• [INSTRUCTIONS]
1. In one to three sentences, explain why the digit 8 cannot appear in an OCTAL_LITERAL under the rules in the grammar excerpt.
2. List the names of all rules that the grammar excerpt marks with the word "fragment".

• [EXERCISE TEXT]
**********
HEX_LITERAL : '0' ('x'|'X') HexDigit+ IntegerTypeSuffix? ;

DECIMAL_LITERAL : ('0' | '1'..'9' '0'..'9'*) IntegerTypeSuffix? ;

OCTAL_LITERAL : '0' ('0'..'7')+ IntegerTypeSuffix? ;

fragment
HexDigit : ('0'..'9'|'a'..'f'|'A'..'F') ;

fragment
IntegerTypeSuffix
    :	('l'|'L')
    |	('u'|'U')  ('l'|'L')?
    ;

FLOATING_POINT_LITERAL
    :   ('0'..'9')+ '.' ('0'..'9')* Exponent? FloatTypeSuffix?
    |   '.' ('0'..'9')+ Exponent? FloatTypeSuffix?
    |   ('0'..'9')+ ( Exponent FloatTypeSuffix? | FloatTypeSuffix)
    ;

fragment
Exponent : ('e'|'E') ('+'|'-')? ('0'..'9')+ ;

fragment
FloatTypeSuffix : ('f'|'F'|'d'|'D') ;

fragment
EscapeSequence
    :   '\\' ('b'|'t'|'n'|'f'|'r'|'\"'|'\''|'\\')
**********
• [RECORDS SHOWN]
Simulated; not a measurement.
{"formula": "Ag2Ga5Al5", "space_group": "C2/m", "property": "Bader charges", "method": {"name": "r²SCAN, with Bader's analysis of the density", "program": "our DFT code", "known_error": "In our tests on over 100 crystals, our DFT code's and VASP's mean charges of an element differed by 0.01 e in the median, and by about 0.3 e at most, in perchlorates, where our DFT code's match a calculation with all the electrons."}, "notes": ["Sites are numbered by element in the order of the structure's list, and are given only where an element's atoms differ by 0.05 e or more.", "A Bader charge is not an oxidation state: in a salt it's usually smaller, and in an alloy it also counts how the atoms share the space.", "Our own script averages the atoms' charges, and gives any maximum of the density on a bond between two like atoms of a non-metal or metalloid to those atoms.", "Electrons between the atoms, as in an electride, count as an atom's unless the density has a maximum there."], "values": {"mean_charges_e": {"Ag": -0.83, "Ga": -0.38, "Al": 0.72}, "charges_of_unlike_sites_e": {"Ga1": -0.33, "Ga2": -0.51, "Ga3": -0.28, "Al1": 0.66, "Al2": 0.7, "Al3": 0.76}, "mean_basin_volumes_Å3": {"Ag": 21.1, "Ga": 19.6, "Al": 13.7}}, "structure": {"cell": {"a": 12.992, "b": 2.94, "c": 11.032, "beta": 98.05}, "sites": [["Ag", "4i", 0.473, 0, 0.2596], ["Ga", "2a", 0, 0, 0], ["Ga", "4i", 0.1489, 0, 0.3785], ["Ga", "4i", 0.3065, 0, 0.0993], ["Al", "2d", 0, 0.5, 0.5], ["Al", "4i", 0.1714, 0, 0.6335], ["Al", "4i", 0.3541, 0, 0.8476]], "relaxed_in": "r²SCAN", "starting_structure": "a calculated one from the Alexandria database"}, "ground_state": {"method": "r²SCAN", "program": "our DFT code", "energy_above_hull_meV_per_atom": 132, "magnetic_order": "none"}, "run_times": {"this_property": ["Our DFT code, r²SCAN single point with Bader charges (12 atoms, 480 k-points): 27 s on 16 vCPUs (Intel Xeon)."]}}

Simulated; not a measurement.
{"formula": "PuMgSnH", "space_group": "P4/nmm", "property": "relaxed structure and formation energy", "method": {"name": "r²SCAN", "program": "dft", "known_error": "On compounds of Pa to Cm in our tests, with or without rVV10, it missed over 50 measured formation enthalpies by 0.07 to 0.08 eV per atom and 147 volumes by 2.2% on average."}, "notes": ["A learned potential took the relaxation's first steps, and DFT finished it. No distortion of lower symmetry was looked for, except any that an order of spins or orbitals brings, so the crystal may be unstable against one.", "The values with spin–orbit coupling rest on a further run, with no atom moved and the spins started along c. All the others leave it out. With Pa to Cm we haven't tested the coupling's effect on the formation energy against measurement, and it can differ much between functionals and between programs.", "The hull is built from a list of measured and predicted phases of these elements, in the same method. Most of those were relaxed by a learned potential and then loosely by DFT, which in a few left the potential's cell as it was.", "In our tests the cohesive energies of Th to Cm missed by up to 1 eV per atom.", "The density takes Pu's mass number as 244.", "The states at the Fermi level are averaged over about 0.1 eV.", "The formation energy leaves out zero-point energy, which matters with so much hydrogen.", "Our list of phases has no other structure of this formula, so none was compared.", "A partly filled 5f shell has several states in r²SCAN, and a calculation can end in one that is up to 0.1 eV per atom above the lowest, with another gap and another ranking of the magnetic orders. In our tests, r²SCAN's volumes for metals with moments on plutonium ran from 6% too small to 10% too large.", "The moments on plutonium are the spins alone, without the orbital moment, which opposes the spin and is usually as large or larger. The real moments on plutonium, and their order, may be quite different, and in many such metals they vanish. With five 5f electrons plutonium's real moment is about 1 μB at most, and with six it is zero, so a larger spin here doesn't mean a larger real moment.", "Plutonium has no stable isotope, so this crystal is radioactive.", "DFT can miss strong correlation in the 5f bands of plutonium, so the real states at the Fermi level may be quite different.", "r²SCAN can give a metal moments that are too large, or that the real one lacks, and can choose the wrong order."], "caution": "Some of these results are doubtful; see the notes after them.", "values": {"formation_energy_eV_per_atom": -0.514, "energy_above_hull_meV_per_atom": 0, "cohesive_energy_eV_per_atom": 3.15, "band_gap_eV": 0.0, "states_at_fermi_level_per_eV_per_atom": 0.53, "unenhanced_sommerfeld_coefficient_mJ_per_K2_per_mol_of_atoms": 1.25, "density_g_per_cm3": 8.11, "volume_Å3_per_atom": 19.86, "magnetic_order": "antiferromagnetic", "kind_of_order_is_decided_in_this_method": true, "net_moment_μB_per_formula_unit": 0.0, "formation_energy_with_spin_orbit_eV_per_atom": -0.495, "band_gap_with_spin_orbit_eV": 0.0, "states_at_fermi_level_with_spin_orbit_per_eV_per_atom": 0.73, "dimensions_of_bonding": 3, "is_polar": false, "nearest_neighbours_Å": {"Pu–H": 2.42, "Mg–Sn": 2.89}, "neighbours": {"Pu": "4 H at 2.42 Å and 5 Sn (1 at 3.29 and 4 at 3.33 Å)", "Mg": "4 Sn at 2.89 Å and 4 Mg at 3.09 Å", "Sn": "4 Mg at 2.89 Å and 5 Pu (1 at 3.29 and 4 at 3.33 Å)", "H": "4 Pu at 2.42 Å"}, "shortest_distances_of_other_pairs_Å": {"Pu–Pu": 3.72, "Pu–Mg": 3.81}, "lowest_mixture_of_other_formulas": [{"formula": "PuH2", "space_group": "Fm-3m", "share_of_atoms": 0.375, "formation_energy_eV_per_atom": -0.638, "structure_is_from": "the Materials Project"}, {"formula": "PuMgSn2", "space_group": "P4/mmm", "share_of_atoms": 0.25, "formation_energy_eV_per_atom": -0.482, "structure_is_from": "OQMD"}, {"formula": "Mg2Sn", "space_group": "Fm-3m", "share_of_atoms": 0.188, "formation_energy_eV_per_atom": -0.26, "structure_is_from": "the Materials Project"}, {"formula": "PuMgSn", "space_group": "P6_3/mmc", "share_of_atoms": 0.188, "formation_energy_eV_per_atom": -0.502, "structure_is_from": "Alexandria"}], "energy_above_that_mixture_meV_per_atom": -11}, "structure": {"origin_choice": 2, "cell": {"a": 4.376, "c": 8.298}, "sites": [["Pu", "2c", 0.25, 0.25, 0.3756], ["Mg", "2a", 0.75, 0.25, 0], ["Sn", "2c", 0.25, 0.25, 0.7725], ["H", "2b", 0.75, 0.25, 0.5]], "relaxed_in": "r²SCAN", "before_relaxation": {"source": "a calculated one from the Alexandria database", "space_group": "P4/nmm", "origin_choice": 2, "cell": {"a": 4.325, "c": 8.276}, "sites": [["Pu", "2c", 0.25, 0.25, 0.3806], ["Mg", "2a", 0.75, 0.25, 0], ["Sn", "2c", 0.25, 0.25, 0.7661], ["H", "2b", 0.75, 0.25, 0.5]]}}, "notes_on_the_results": {"notes": ["Through its 4 H, Pu shares edges with 4 Pu, and corners with 4 Pu (Pu–H–Pu 130°). That count leaves out Mg and Sn.", "The formation energy is relative to distorted δ-Pu (not its usual form, antiferromagnetic in r²SCAN, unlike the real metal), hcp Mg, grey Sn and H₂ molecules.", "In its magnetic order, a distortion shifts atoms by up to 0.04 Å, which is averaged out in the structure that is given. Before that averaging, half of Pu has 4 H (3 at 2.42 and 1 at 2.43 Å) and half has 4 H (1 at 2.40, 1 at 2.41 and 2 at 2.43 Å).", "Spin–orbit coupling's change in the states at the Fermi level is so large that it may come from a sharp peak in the density of states, and is then unreliable."]}, "run_times": {"relaxation_and_ground_state": ["The learned potential PET-OMat, first guess at the structure, which DFT may not use (8 atoms): 16 s on 4 vCPUs (AMD EPYC).", "r²SCAN single point, 8 runs (spin-polarised): from 16 s (8 atoms, 64 k-points) to 75 s (8 atoms, 512 k-points) on 4 vCPUs (Intel Xeon), summing to 5.7 min.", "r²SCAN single point, 9 runs (spin-polarised): from 19 s (16 atoms, 96 k-points, light settings) to 23 min (32 atoms, 48 k-points, light settings) on 16 vCPUs, summing to 54 min.", "r²SCAN single point (32 atoms, 128 k-points, spin-polarised): 32 min on 32 vCPUs (Intel Xeon).", "r²SCAN relaxation, 2 runs (spin-polarised): 61 s (8 atoms, 294 k-points, 8 steps) and 1.7 min (16 atoms, 108 k-points, 5 steps) on 16 vCPUs (Intel Xeon).", "r²SCAN relaxation, 3 runs (32 atoms, spin-polarised): from 53 min to 3.6 h (both of those: 72 k-points, 7 steps) on 32 vCPUs (Intel Xeon), summing to 6.7 h.", "r²SCAN relaxation, with its SCF unconverged, 3 runs (32 atoms, spin-polarised): from 5.9 min (72 k-points) to 25 min (72 k-points, 2 steps) on 16 vCPUs (Intel Xeon), summing to 53 min.", "r²SCAN single point, with its SCF unconverged (32 atoms, 128 k-points, spin-polarised): 9.6 min on 16 vCPUs (Intel Xeon).", "r²SCAN single point with band energies, with its SCF unconverged, 2 runs (32 atoms, 128 k-points, bands at 202 k-points, spin-polarised): 7.7 to 10 min each on 16 vCPUs.", "r²SCAN single point with band energies (32 atoms, 128 k-points, bands at 202 k-points, spin-polarised): 59 min on 32 vCPUs (Intel Xeon).", "r²SCAN single point with density of states (32 atoms, 36 k-points, 288-point k-mesh for the density of states, spin-polarised): 14 min on 16 vCPUs (AMD EPYC).", "r²SCAN+SOC single point with density of states, with its SCF unconverged (32 atoms, 36 k-points, 288-point k-mesh for the density of states): 48 min on 16 vCPUs (Intel Xeon).", "r²SCAN+SOC single point with density of states (32 atoms, 36 k-points, 288-point k-mesh for the density of states): 49 min on 32 vCPUs (AMD EPYC).", "Together these used 342 vCPU-hours."]}}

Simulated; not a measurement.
{"step": "Ir(CH2CHCH2)(CO)3* + O* → Ir(CO)3* + CH2CH(CH2)O*", "face": "Ir(111)", "about": "Part of a network of reactions for the thermal atomic layer deposition of Ir on itself. The slab was cut from the crystal at rev-vdW-DF2's lattice (a = 3.859 Å), and is 11.1 Å thick, with its lowest 67% of atoms held. In rev-vdW-DF2's tests of this slab with Cl, CO and an adatom, a finer k-mesh than the energies' moved an energy of adsorption by up to 0.02 eV (1.0%), a wider cell (where the site was the same) by 0.05 eV (2.3%), and more held layers by 0.06 eV (2.9%), where the percentages are of those energies' mean size.", "method": "Plane-wave PAW DFT in our DFT code. rev-vdW-DF2 made the structures and vibrations, from starts that learned potentials proposed, and r²SCAN+rVV10, optB88-vdW and RPBE are single points on those structures. optB88-vdW is close kin to rev-vdW-DF2, so their agreement shows little, and RPBE has no dispersion, so it binds large fragments too weakly. A star marks what is adsorbed. Each fragment is alone in its cell on a clean face, where a film that grows is crowded and rough. Energies are electronic, with no zero-point energy unless they say so. The slab is Ir150, with its lowest 100 atoms held, in a cell of 1.61 nm² by 30 Å, with a dipole correction. Its k-mesh is 2×2 shifted for structures and 3×3 shifted for energies, which are extrapolated from a Gaussian smearing of 0.2 eV. Each energy had a search for lower electronic states. rev-vdW-DF2's also tested for a magnet, and the other methods have spin only where it found one. Reactants and products are each at their lowest found, and apart, from runs that aren't among those timed here. For a metal complex that any cycle doses, a whole silane, H2, O2, O3 and N2O, that is only among the forms in which it lands from the gas. Atoms count as bonded within 1.22 times the sum of their covalent radii plus 0.1 Å, and hollows of different stacking aren't told apart.", "search": "The learned potential PET-MAD began 64 scans, and refined the lowest. Another learned potential climbed from 32 copies of the lowest tops. A second search began from a low pose of Ir(CH2CHCH2)(CO)3* that DFT had relaxed. DFT tried 3 of the lowest paths, and a lower one may exist. Moves between sites and conformers are taken to be faster than the step. One calculator jumped between all these structures, which is the likely cause of any warning on its trajectory's energy.", "known_errors": ["Against 15 barriers of small molecules on Ru, Rh, Ir and NiAl, derived from measurements (three are those of functionals that match molecular beams, one of them RPBE), the mean absolute error was 0.41 eV (46% of the mean size) in rev-vdW-DF2, 0.50 (55%) in r²SCAN+rVV10, 0.35 (39%) in optB88-vdW and 0.16 (18%) in RPBE. On average rev-vdW-DF2 put the 7 from the gas 0.56 eV (77%) too low, the 5 splittings on the surface 0.29 eV (31%) too low and the 3 recombinations 0.28 eV (22%) too high. In rev-vdW-DF2, 29 differences between them of over 0.2 eV (0.87 on average) were 58% off, and 86% had the right sign. So rev-vdW-DF2 missed our pass mark (0.2 eV and 25%, with differences under 50% off and 85% right in sign). RPBE met it. Trends between faces are barely tested. No measured case had a halogen, a precursor or a large ligand, or was on Mo or a silicide.", "In all 26 whole reactions that were checked against tabulated enthalpies (of metal halides, carbonyls and RuO₄), all four methods put the way from the gaseous precursor to the film too far uphill, by a mean 1.6 to 1.9 eV a molecule (47% to 57% of the mean size). Their spread doesn't show this error, and how it's shared among the steps is unknown.", "A random 162 steps were searched again on PET-MAD alone, about three times as hard and from another seed. In rev-vdW-DF2 its top was over 0.1 eV lower (about 14% of a typical barrier) in 24, and that much higher in 11. Only 10 of the lower ones were converged saddles that lead to the products, and those were at most 0.5 eV lower.", "As a test of the program alone, VASP made r²SCAN+rVV10 single points on the same structures for 83 steps of smaller fragments without spin. Its barriers differed from our DFT code's by a mean 0.003 eV (0.5% of their mean size), and by at most 0.01."], "outcome": "The top is a saddle that was converged on DFT's forces, with a negative curvature along its mode. DFT relaxations from its two sides gave the structures before and after it. It's the highest point of a path of several stages, not all of which DFT followed.", "top_above_the_reactants_eV": {"rev-vdW-DF2": 2.61, "r²SCAN+rVV10": 2.74, "optB88-vdW": 2.63, "RPBE": 2.79, "range": "0.18 eV, 7% of their mean size (0.13 eV without RPBE)"}, "reaction_energy_eV": {"rev-vdW-DF2": -0.04, "r²SCAN+rVV10": 0.04, "optB88-vdW": -0.14, "RPBE": -0.35, "range": "0.39 eV, 274% of their mean size (0.18 eV without RPBE)", "signs": "differ"}, "rates": {"about": "By transition-state theory, at kT/h over the highest in free energy of the top and the two sides, with no tunnelling, diffusion or count of equivalent paths. Where two fragments meet, a constant is per site, and is to be multiplied by both coverages. The adsorbate's atoms vibrate harmonically on a rigid slab, with imaginary modes and those under 50 cm⁻¹ raised to that, which understates the entropy of what is loosely bound.", "°C": [200, 300, 400], "forward": {"rev-vdW-DF2_zero_point_change_to_the_top_eV": -0.12, "rev-vdW-DF2_prefactor_over_the_top_at_300_°C_per_s": "6.9e+12", "log10_rate_constant_per_s": {"rev-vdW-DF2": [-13.6, -9.0, -5.7], "r²SCAN+rVV10": [-15.0, -10.2, -6.7], "optB88-vdW": [-13.8, -9.2, -5.9], "RPBE": [-15.5, -10.6, -7.1], "range": [1.9, 1.6, 1.4], "range_without_RPBE": [1.4, 1.2, 1.0]}}, "backward": {"rev-vdW-DF2_zero_point_change_to_the_top_eV": -0.14, "rev-vdW-DF2_prefactor_over_the_top_at_300_°C_per_s": "1.2e+12", "log10_rate_constant_per_s": {"rev-vdW-DF2": [-14.6, -9.9, -6.6], "r²SCAN+rVV10": [-15.1, -10.3, -7.0], "optB88-vdW": [-15.9, -11.0, -7.5], "RPBE": [-19.8, -14.2, -10.3], "range": [5.2, 4.3, 3.7], "range_without_RPBE": [1.3, 1.1, 0.9]}}}, "in_rev-vdW-DF2": {"apart": {"Ir(CH2CHCH2)(CO)3*": "Ir to 3 Ir; C to 1 Ir (×2); C to 3 Ir", "O*": "O to 3 Ir", "Ir(CO)3*": "Ir to 3 Ir; C to 1 Ir", "CH2CH(CH2)O*": "C to 1 Ir (×2); O to 1 Ir"}, "along_the_path": {"before": {"eV_against_the_top_on_the_structures_mesh": -1.79, "parting_Ir1–C5_Å": 2.11, "forming_C5–O16_Å": 3.81, "bonded": "Ir to 3 Ir; C to 1 Ir (×4); O to 3 Ir"}, "top": {"eV_against_the_top_on_the_structures_mesh": 0.0, "parting_Ir1–C5_Å": 2.47, "forming_C5–O16_Å": 2.18, "bonded": "Ir to 3 Ir; C to 1 Ir (×4); O to 1 Ir"}, "after": {"eV_against_the_top_on_the_structures_mesh": -1.5, "parting_Ir1–C5_Å": 3.17, "forming_C5–O16_Å": 1.41, "bonded": "Ir to 3 Ir; C to 1 Ir (×4); O to 1 Ir"}}, "at_the_top": {"bonds_to_the_slab_Å": {"Ir1–Ir(s)": [2.77, 2.93, 3.03], "C2–Ir(s)": [2.11], "C7–Ir(s)": [2.07], "C10–Ir(s)": [1.95], "C14–Ir(s)": [2.0], "O16–Ir(s)": [1.82]}, "own_bonds_Å": {"Ir1–C5": 2.47, "C2–C5": 1.49, "Ir1–C7": 2.25, "C5–C7": 1.47, "Ir1–H9": 1.83, "C7–H9": 1.23, "Ir1–C10": 2.18, "C10–O11": 1.18, "Ir1–C12": 1.86, "C12–O13": 1.15, "Ir1–C14": 1.98, "C14–O15": 1.22}, "bader_charge_e": -0.92, "bader_charges_e": {"Ir1": 0.53, "C2": -0.1, "C5": 0.02, "C7": -0.19, "C10": 0.84, "O11": -1.08, "C12": 0.97, "O13": -1.09, "C14": 0.66, "O15": -1.07, "O16": -0.67}, "work_function_eV": {"clean": 5.75, "with_it": 5.51}, "d_band_centre_of_the_bonded_atoms_when_clean_eV": -2.13, "largest_move_of_a_slab_atom_Å": 0.26, "wavenumbers_cm-1": "424i 50 55 57 70 74 111 132 142 209 209 224 239 313 336 393 415 422 425 444 448 489 507 510 516 612 632 635 646 694 804 858 911 1031 1049 1126 1149 1309 1367 1524 1567 1812 1842 2022 2864 2898 2934 2997", "structure_Å": "Ir1 0.00 0.00 2.53; C2 -2.40 -1.92 2.17; H3 -2.82 -1.00 2.62; H4 -3.08 -2.73 2.48; C5 -1.06 -2.22 2.77; H6 -1.08 -2.50 3.83; C7 0.28 -2.20 2.14; H8 0.88 -3.09 2.42; H9 1.04 -1.49 2.80; C10 1.96 0.88 2.16; O11 2.69 1.25 3.00; C12 -0.13 0.38 4.35; O13 -0.24 0.66 5.46; C14 -1.20 1.45 1.92; O15 -1.88 2.40 2.27; O16 -1.21 -4.24 1.95; Ir(s) 0.29 -1.80 0.11; Ir(s) -1.14 0.64 0.09; Ir(s) 1.71 0.63 0.24; Ir(s) -2.49 -1.77 0.07; Ir(s) -1.11 -4.18 0.13"}}, "notes": ["Whatever has over nine atoms other than H is in a wider cell than the rest. Each energy is taken against its own cell's clean slab."], "doubts": ["Some of these results are doubtful; see the notes after them."], "notes_on_the_results": {"doubts": ["Ir(CH2CHCH2)(CO)3* has a ligand that touches its Ir only by another atom than the usual C, which is 2.81 Å away.", "Just after this saddle the step's new bond is made and its old one hasn't fully parted, so this is only one of its stages. Another may be higher than was found."]}, "run_times": ["a search for a fragment's poses with the learned potential PET-MAD (165 atoms): 4,742 s on 16 vCPUs (AMD EPYC).", "a search for a step's saddles with the learned potential PET-MAD, 2 runs (166 atoms): 6,500 to 10,010 s each on 16 vCPUs (AMD EPYC).", "rev-vdW-DF2 search for a saddle and its ends in our DFT code, with the learned potential PET-MAD choosing the steps, 2 runs (166 atoms): 2,401 to 3,132 s each on 16 vCPUs (AMD EPYC).", "rev-vdW-DF2 relaxation of a slab in our DFT code (150 atoms): 177 s on 16 vCPUs (AMD EPYC).", "a run of our DFT code that needed more memory, 2 runs (150 to 166 atoms): 260 to 276 s each on 16 vCPUs (AMD EPYC).", "rev-vdW-DF2 single point on a slab in our DFT code, with a search for lower electronic states, 2 runs (150 to 166 atoms): 951 to 962 s each on 32 vCPUs (AMD EPYC).", "r²SCAN+rVV10 single point on a slab in our DFT code, with a search for lower electronic states, 2 runs (150 to 166 atoms): 475 to 817 s each on 16 vCPUs (AMD EPYC, Intel Xeon).", "optB88-vdW single point on a slab in our DFT code, with a search for lower electronic states, 2 runs (150 to 166 atoms): 189 to 717 s each on 16 vCPUs (AMD EPYC, Intel Xeon).", "RPBE single point on a slab in our DFT code, with a search for lower electronic states, 2 runs (150 to 166 atoms): 123 to 414 s each on 16 vCPUs (AMD EPYC, Intel Xeon).", "rev-vdW-DF2 single point on a slab in our DFT code, with a search for lower electronic states (150 atoms): 111 s on 16 vCPUs (AMD EPYC).", "searches for saddles and their ends with a learned potential, and not DFT (166 atoms): 23 s on one shared H100.", "rev-vdW-DF2 force constants of an adsorbate by finite differences in our DFT code, 3 runs (166 atoms): 1,615 to 2,004 s each on 16 vCPUs (AMD EPYC)."]}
**********
• [WRITTEN ANSWERS]
1. After the leading '0', the OCTAL_LITERAL rule accepts only digits in the range '0'..'7'. The optional IntegerTypeSuffix that may follow consists only of the letters l, L, u or U, so there is no position where an 8 could stand.

2.
- HexDigit
- IntegerTypeSuffix
- Exponent
- FloatTypeSuffix
- EscapeSequence